● **Page extract**:
►
Reacción a "Study claims current AI systems are already capable of tricking and manipulating humans"

Daniel Chávez Heras

Lecturer in Digital Culture and Creative Computing, King's College London (KCL)

The research is relevant and fits in the wider area of trust-worthy autonomous agents. However, the authors openly acknowledge that it is not clear that we can or should treat AI systems as 'having beliefs and desires', but they do just that by purposefully choosing a narrow definition of 'deception' that does not require a moral subject outside the system. The examples they describe in the paper were all designed to optimise their performance in environments where deception can be advantageous. From this perspective, these systems are performing as they are supposed to. What is more surprising is that the designers did not see or want to see these deceitful interactions as a possible outcome. Games like Diplomacy are models of the world; AI agents operate over information about the world. Deceit exists in the world.

Why would we expect these systems not pick up on it and operationalise it if that helps them achieve the goals that they are given? Whomever gives them these goals is part of the system, that's what the paper fails to grasp in my view. There is a kind of distributed moral agency that necessarily includes the people and organisations who make and use these systems. Who is more deceptive, the system trained to excel at playing Diplomacy, Texas hold’em poker or Starcraft, or the company who tried to persuade us that such system wouldn't lie to win?

Language EN
◄
● **What the task asks**:
Using the reaction to the study on AI deception, answer these questions:
1. What position does Daniel Chávez Heras hold at King's College London?
2. In what kind of environments were the examples in the paper designed to optimise their performance?
3. Which three games are named in the sentence that begins "Who is more deceptive"?

● **Data segment**:
►
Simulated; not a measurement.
{"formula": "ScFeCoSi2", "space_group": "I-4m2", "property": "orbital make-up of the electronic states", "method": {"name": "r²SCAN, with Löwdin's projections of the states", "program": "our DFT code", "known_error": "In our tests on 61 crystals, our DFT code and VASP agreed within 0.05 eV on a centre and 1 point on a share nine times in ten, but another choice of orbitals often changes a share by 10 to 60% of itself, and typically moves a centre by 0.1 eV, or by 0.3 for an early metal's d and 0.7 for a metal's p."}, "notes": ["Our DFT code projects the states on free atoms' orbitals, made orthogonal by Löwdin's method, and our own script averages over energy, so counts and shares are approximate.", "A shell's centre is the mean energy of the middle 80% of its filled states, over all its element's atoms, and its marks are the means around their 10% and 90% points. Its count includes its share of the bonds, so a formally empty shell has one too.", "Energies are from the Fermi level, and states are counted down to −12 eV, or −17 for Sc 3d and Si 3p. A shell may have gaps between its marks, so its centre is a mean and needn't be a level. Weight in a distant band can pull a mark far out, and the centre too.", "Densities of states are of both spins, and are converged to about 5%, except beside narrow peaks and in dips. Those at the Fermi level are averaged over about 0.1 eV, so beside a steep edge they take in its tail.", "The rest of the states lies in shells that aren't named, such as most elements' outer s, or in no orbital, as between the atoms. Most metals' empty p shells aren't projected on, so their neighbours' counts and shares take in part of that weight.", "The d shell of Sc is wide enough to take in part of the neighbours' states, so its weight in the filled states and at the Fermi level can be too high.", "The remaining notes are on the crystal's structure and ground state.", "r²SCAN puts the magnetic metals Cr, Fe and Co too low in energy beside many of their compounds, so one that has been made can seem unstable, most of all where that element is among its competing phases."], "structure": {"cell": {"a": 3.813, "c": 9.321}, "sites": [["Sc", "2a", 0, 0, 0], ["Fe", "2c", 0, 0.5, 0.25], ["Co", "2d", 0, 0.5, 0.75], ["Si", "4e", 0, 0, 0.3713]], "relaxed_in": "r²SCAN", "starting_structure": "a calculated one from the Alexandria database"}, "values": {"filled_shells": {"Sc 3d": {"electrons_per_atom": 1.9, "centre_eV": -2.26, "lower_mark_eV": -6.7, "upper_mark_eV": -0.3}, "Fe 3d": {"electrons_per_atom": 7.1, "centre_eV": -1.64, "lower_mark_eV": -3.8, "upper_mark_eV": -0.5}, "Co 3d": {"electrons_per_atom": 8.0, "centre_eV": -1.98, "lower_mark_eV": -3.9, "upper_mark_eV": -0.7}, "Si 3p": {"electrons_per_atom": 3.1, "centre_eV": -3.72, "lower_mark_eV": -6.7, "upper_mark_eV": -1.7}}, "states_at_the_fermi_level_per_eV_per_atom": 0.43, "mean_states_per_eV_per_atom_in_ranges_from_the_fermi_level": {"−1.5 to 0 eV": 1.11, "−0.3 to 0 eV": 0.53, "0 to 0.3 eV": 0.39, "0 to 1.5 eV": 0.58}, "shares_at_the_fermi_level_percent": {"Fe 3d": 35, "Sc 3d": 23, "Co 3d": 19, "Si 3p": 11, "the rest": 11}, "states_at_the_fermi_level_per_eV_per_atom_of_its_element": {"Sc 3d": 0.49, "Fe 3d": 0.76, "Co 3d": 0.41, "Si 3p": 0.12}}, "ground_state": {"method": "r²SCAN", "program": "our DFT code", "energy_above_hull_meV_per_atom": 51, "magnetic_order": "none"}, "notes_on_the_results": {"notes": ["Within 1.5 eV of the Fermi level the density of states, per eV and atom and averaged over about 0.1 eV, is highest (1.55) at −1.25 eV. It stays above half of that from −2.83 to −0.33 eV, which reaches beyond those 1.5 eV. Within 1.5 eV of the Fermi level it is lowest (0.37) at +0.30 eV."]}, "run_times": {"this_property": ["Our DFT code, r²SCAN single point with density of states (5 atoms, 10×10×10 k-mesh, 19×19×19 k-mesh for the density of states): 51 s on 4 vCPUs (AMD EPYC)."]}}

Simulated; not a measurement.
{"formula": "RbKGa2Cl8", "space_group": "R-3", "property": "effective masses", "method": {"name": "r²SCAN+rVV10 without spin–orbit coupling or phonons, as the bare bands' conductivity masses, averaged over each edge's carriers at 300 K", "program": "The DFT code and BoltzTraP2 26.3.1", "known_error": "We have no test on bands as narrow as its holes', whose masses depend strongly on the functional, and whose real carriers often hop as small polarons, while in our tests the electrons' masses of 12 semiconductors were 8% off HSE06's."}, "notes": ["A carrier's mass is the harmonic mean over directions.", "The distance to the next band is the least at one k-point, among the states within 0.1 eV of the edge.", "Spin–orbit coupling splits a degenerate valence top, and can make the holes' density-of-states mass lighter.", "The remaining notes are on the crystal's structure and ground state.", "The gap of a halide in r²SCAN+rVV10 is typically 25 to 35% too narrow, by our tests."], "structure": {"cell": {"a": 6.631, "c": 27.327}, "sites": [["Rb", "3a", 0, 0, 0], ["K", "3b", 0, 0, 0.5], ["Ga", "6c", 0, 0, 0.2576], ["Cl", "6c", 0, 0, 0.3373], ["Cl", "18f", -0.0033, 0.391, 0.4355]], "relaxed_in": "r²SCAN+rVV10", "starting_structure": "a calculated one from the Alexandria database"}, "values": {"electron_mass_mₑ": 0.6, "electron_masses_by_direction_mₑ": {"in the ab plane": 0.56, "along c": 0.71}, "electron_density_of_states_mass_mₑ": 0.58, "effective_density_of_conduction_states_at_300_K_per_cm3": 1.1e+19, "conduction_bottom_at": "Γ", "distance_to_the_next_conduction_band_eV": 0.63, "hole_mass_mₑ": 11, "hole_masses_by_direction_mₑ": {"in the ab plane": 14, "along c": 7.9}, "hole_density_of_states_mass_mₑ": 14, "effective_density_of_valence_states_at_300_K_per_cm3": 1.3e+21, "valence_top_at": "Γ", "distance_to_the_next_valence_band_eV": 0.0}, "ground_state": {"method": "r²SCAN+rVV10", "program": "dft", "energy_above_hull_meV_per_atom": 6, "magnetic_order": "none"}, "notes_on_the_results": {"notes": ["Two bands meet at the valence top, to within 5 meV."]}, "run_times": {"this_property": ["r²SCAN+rVV10 single point with band energies, 5 runs (12 atoms, 32 k-points): from 6 s (bands at 35 k-points) to 27 s (bands at 246 k-points) on 16 vCPUs, summing to 1.7 min.", "BoltzTraP2, band interpolation and Boltzmann transport (12 atoms, 10 bands, 525 irreducible k-points): 7 s on 4 vCPUs (AMD EPYC).", "Together these used 27 vCPU-minutes."]}}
◄
● **Task answer**:
1. Lecturer in Digital Culture and Creative Computing.
2. Environments where deception can be advantageous.
3. Diplomacy, Texas hold’em poker and Starcraft.